* **Work task**: Return the lines from the start of the data through the line with "optB86b-vdW gives fcc". Include both of those lines and no others.

▼

GGA-PBEsol predicts that a (001)-oriented surface of W2Mo5 (space group C2/m, No. 12) (15.5 Å thick film) has a density of states within about 0.2 eV of the Fermi level of 0.734 states/eV per atom.
GGA-PBE predicts that a substitutional aluminum impurity in Ru (space group Fm-3m, No. 225) (site fraction 1/27) has a substitution energy of -0.95 eV.
optB86b-vdW gives fcc Ir a computed band gap of 0.00 eV. As measured, it has a band gap of 0 eV (fcc, a metal, no gap).
WC gives Ga3PN2 (space group Cmc21, No. 36) (remark: doubtful: it includes the strain energy of another functional's geometry) an energy of mixing from GaP and GaN in the P3m1 structure of 114.2 meV/atom.
r2SCAN meta-GGA predicts that ordered In0.75Ga0.25As0.5P0.5 (space group Amm2, No. 38) has a volume of 25.6 Å³ per atom.
GGA-PBEsol gives the (11-20) surface of ZnGaPS (space group R3m) (3.8 Å film) an electron affinity of 3.39 eV.
PBE+SOC predicts that a 2D sheet of TaW2S6 (remark: doubtful: it includes the strain energy of another functional's geometry) has a formation energy of -0.88 eV per atom.
GGA-PBE predicts that a 2D sheet of Si3C5 has a mean distance to the nearest neighbour of 1.607 Å, a height between the outermost atoms of 0.000 Å, a lattice constant a of 5.902 Å, a mean distance from C to its 3 nearest neighbours of 1.667 Å and a mean distance from Si to its 3 nearest neighbours of 1.777 Å.
PW91 gives a (100)-oriented surface of HfSnO4 (space group Cmmm, No. 65) (10.2 Å thick film) an ionization potential of 7.28 eV.
PET-OMat-S+D3(BJ) (machine-learned potential) gives YTaBr2Cl6 (space group P1, No. 1) a bulk modulus of 11 GPa.
GGA-PBE gives a (11-20)-oriented surface of ZrTaC2 (space group R-3m, No. 166) (4.8 Å thick film) a work function of 3.79 eV.
PBE0@PBE predicts that a 2D sheet of CdCl2 (space group P-4m2, No. 115) (number of layers: 2) (remark: doubtful: the cell may not be fully relaxed) has a computed smallest direct gap of 5.502 eV. When bulk CdCl2 (R-3m) is measured, the band gap is 6.4 eV (single crystal, near-normal-incidence reflectance).
DFT-LDA predicts that a neutral vacancy on the carbon sublattice (next to 1 Nb, 4 Ta and 1 Ti) in TiTaNbC3 (space group I4mm, No. 107) (30-atom supercell, elemental reference states) has a formation energy of 0.46 eV.
PET-OMat-S+D3(BJ) (machine-learned potential) gives a neutral vacancy on the lanthanum sublattice in LaOI (space group P4/nmm, No. 129) (24-atom supercell, elemental reference states) a formation energy of 11.68 eV.
GGA-PBE gives a (11-20)-oriented surface of ordered Mg0.5Zn0.5O (space group P-6m2, No. 187) (7.0 Å thick film) an electron affinity of 3.58 eV.
RPBE gives Al6As5P (space group P31m, No. 157) a formation energy of -0.53 eV per atom.
GGA-PBEsol gives NbSiC2 (space group Pm, No. 6) a density of states within about 0.4 eV of the Fermi level of 0.313 states/eV per atom.
RPBE predicts that a (001)-oriented surface of NaCl-type ScSb (8.8 Å thick film) (remark: doubtful: it includes the strain energy of another functional's geometry) has a surface energy of 0.42 J/m².
GGA-PBE gives a neutral vacancy on the bismuth sublattice in Sr4Bi3 (space group I-43d, No. 220) (calculated in a cell of 28 atoms) a mean outward shift of the defect site's first shell of neighbours of 0.217 Å and a largest shift of a host atom of 0.300 Å.
SevenNet-l3i5 (machine-learned potential) predicts that PbSn4Se5 (space group I4/mmm, No. 139) has a lowest optical phonon at the zone centre (negative if imaginary) of -48.24 cm⁻¹.
DFT-LDA gives germanium incorporated on the aluminum sublattice in ordered Ga0.5Al0.5P0.5As0.5 (space group R3m, No. 160) (site fraction 1/7) (remark: doubtful: it includes the strain energy of another functional's geometry) a substitution energy of 1.82 eV.
r2SCAN meta-GGA predicts that V substituting for Hf in HfZrTiN3 (space group P3m1) (1 in 4) (remark: doubtful: it includes the strain energy of another functional's geometry) has a substitution energy of 1.22 eV.
GGA-PBEsol gives a (11-20)-oriented surface of HfLiGa (space group P-6m2, No. 187) (4.4 Å thick film) a work function of 3.29 eV.
r2SCAN meta-GGA predicts that a (11-20)-oriented surface of In2Bi (space group P-6m2, No. 187) (13.6 Å thick film) has a density of states within about 0.2 eV of the Fermi level of 0.471 states/eV per atom.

Computed values

When Bi₃S₄ (R3̄m) is calculated with r2SCAN+D4, the density is 6.79 g/cm³, the energy above competing phases is 115 meV/atom and the states at Fermi level is 0.32 per eV per atom.
We ran r²SCAN on MnRhGe (Ima2) and found that its density is 8.68 g/cm³, its energy above competing phases is -81 meV/atom, its cohesive energy is 4.71 eV/atom and its states at Fermi level is 0.37 per eV per atom.
When a (100)-oriented La₂Ru₂Tm₃ surface (P1̄) is calculated with r²SCAN, the work function is 2.6 eV.
We ran r²SCAN on ScHBr2 (P63/mmc) and found that its magnetic moment is 0.0 μB/atom.
When a (111)-oriented brannerite-type MgO₆V₂ surface (C2/m) is calculated with r2SCAN+U+rVV10, the surface energy is 1.0 J/m2.
When GdLaO₃ (Pnma) (site: Gd) is calculated with an estimate of Ce³⁺'s light (PBEsol ΔSCF and a learned potential's force constants, scaled to measurement), the estimated energy of Ce³⁺'s 5d-4f emission is 2.46 eV.
When Al₄Ge₃O₁₂ (P2₁2₁2) is calculated with r²SCAN, the magnetic moment is 0.0 μB/atom.
We ran r2SCAN+rVV10 on K₃S₄Ta (Pnma) and found that its volume is 29 Å³/atom. In experiments on it, the volume is 29.71 Å³/atom (293 K, diffraction).
When Pd3Te (I4/mmm) is calculated with r²SCAN, the bulk modulus is 43 GPa.
When a (0001)-oriented Al₇In₅N₇ surface (P3m1) is calculated with RPBE (remark: on the second side of (0001), next to In), the barrier to splitting gaseous H2 in RPBE is 1.71 eV, the transition-state energy for splitting H2 in RPBE is 1.71 eV and the energy of H2's fragments side by side in RPBE is 1.20 eV.
We ran r2SCAN+rVV10 on AsGa₄P₃ (P4̄3m) and found that its shear modulus is 55 GPa and its Young's modulus is 136 GPa.
When AgNiO₂ (Cm) is calculated with r²SCAN, the formation energy is -0.7 eV/atom.
When Hf2GeO5 (P21/c) is calculated with HSE06, the volume is 13 Å³/atom.
We ran r2SCAN, against HSE06's band edges on interstitial H in BaSi3O7 (P21) and found that its defect's donor level, below the conduction-band bottom is 2.09 eV, its defect's acceptor level, above the valence-band top is 4.63 eV, its defect's deepest level, from the nearer band edge is 2.09 eV and its formation energy of interstitial H⁺ at the valence-band top, from H2 gas is -2.71 eV.
We ran r²SCAN on Ca₇HgO₈ (Fm3̄m) and found that its shear modulus is 66 GPa and its Young's modulus is 167 GPa.
We ran r2SCAN0 on Ba16AuZr3O24 (P-1) and found that its formation energy is -2.9 eV/atom.
When K₂Ni₃O₇ (P1̄) is calculated with PBEsol, the calculated least direct gap is 0.64 eV.
We ran r²SCAN on CoIr₃W₂ (P2₁/m) and found that its largest atomic moment is 1.22 μB and its lead of parallel spins over the best other order is -8 meV per magnetic atom.
We ran r2SCAN+U+rVV10 on Cu₇La₁₀O₂₂ (Cmmm) and found that its density is 7.02 g/cm³ and its energy above competing phases is 48 meV/atom.
When La₂OSn (P3₁21) is calculated with HSE06, the calculated least direct gap is 0.16 eV and the calculated band gap with spin-orbit coupling is 0.00 eV.
We ran r2SCANh on Lu12AuTa3O26(O2) (P2) and found that its volume is 13 Å³/atom.
We ran r²SCAN on In₃₁O₃₂Tc (P4mm) and found that its largest atomic moment is 2.06 μB, its magnetisation is 0.00 T and its lead of parallel spins over the best other order is -5 meV per magnetic atom.
We ran r2SCAN+U on Ba₃CaFe₆La₂O₁₆ (P4mm) and found that its bulk modulus is 141 GPa.
We ran r²SCAN on Mg₂Ni₃Si (P4₁32) and found that its bulk modulus is 139 GPa.
When Al₃Co₅ (Cmmm) is calculated with r²SCAN, the largest atomic moment is 2.22 μB, the magnetisation is 0.76 T, the size of the spin polarisation at Fermi level is 83 % and the lead of parallel spins over the best other order is 58 meV per magnetic atom.
When the H interstitial (Hᵢ) in AlGaN₂ (Pna2₁) is calculated with r²SCAN, the change of the cell's net moment with one H atom added is 1 μB.
We ran r²SCAN on Ba₂Bi₂O₅ (P3̄) and found that its volume is 30 Å³/atom.
We ran r²SCAN on GeLaPt (P6₃/mmc) and found that its formation energy is -1.2 eV/atom.
When Bi₂Cr₅O₁₈ (P1) is calculated with r2SCAN+rVV10, the magnetic moment is 0.0 μB/atom.
When H₂SiCO (Pnma) is calculated with r2SCAN+rVV10, the bulk modulus is 29 GPa.
We ran r²SCAN on a (001)-oriented SnTa₃ surface (P4/nmm) (slab: large) and found that its adsorption energy of H by r2SCAN is -0.43 eV.
We ran r²SCAN on a (011)-oriented As₂CuRhY₂ surface (Pmmn) and found that its surface energy is 1.1 J/m2.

formula  space group  case  theory  remark  result  experimental value
CGaGeNb  P3m1  -  PBEsol  -  N(E) within ~0.2 eV of E<sub>F</sub> 0.443 states/eV per atom  -
LiTaF3  P63/mmc  -0.8% uniaxial strain along [1-100]  r2SCAN  -  average volume per atom 17 Å³ per atom  -
cadmium gallium selenide (CdGa<sub>2</sub>Se<sub>4</sub>)  Fd-3m  -  PBE  -  calculated density 5.521 g/cm³; average nearest-neighbor distance ⟨d<sub>NN</sub>⟩ 2.640 angstrom; a-axis lattice constant 11.10 angstrom; mean distance d<sub>avg</sub> of the 6 nearest atoms from the Ga site 2.639 angstrom  CdGa2Se4 (defect chalcopyrite, I-4): density 5.32 g/cm³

▲

* **Solution**:
GGA-PBEsol predicts that a (001)-oriented surface of W2Mo5 (space group C2/m, No. 12) (15.5 Å thick film) has a density of states within about 0.2 eV of the Fermi level of 0.734 states/eV per atom.
GGA-PBE predicts that a substitutional aluminum impurity in Ru (space group Fm-3m, No. 225) (site fraction 1/27) has a substitution energy of -0.95 eV.
optB86b-vdW gives fcc Ir a computed band gap of 0.00 eV. As measured, it has a band gap of 0 eV (fcc, a metal, no gap).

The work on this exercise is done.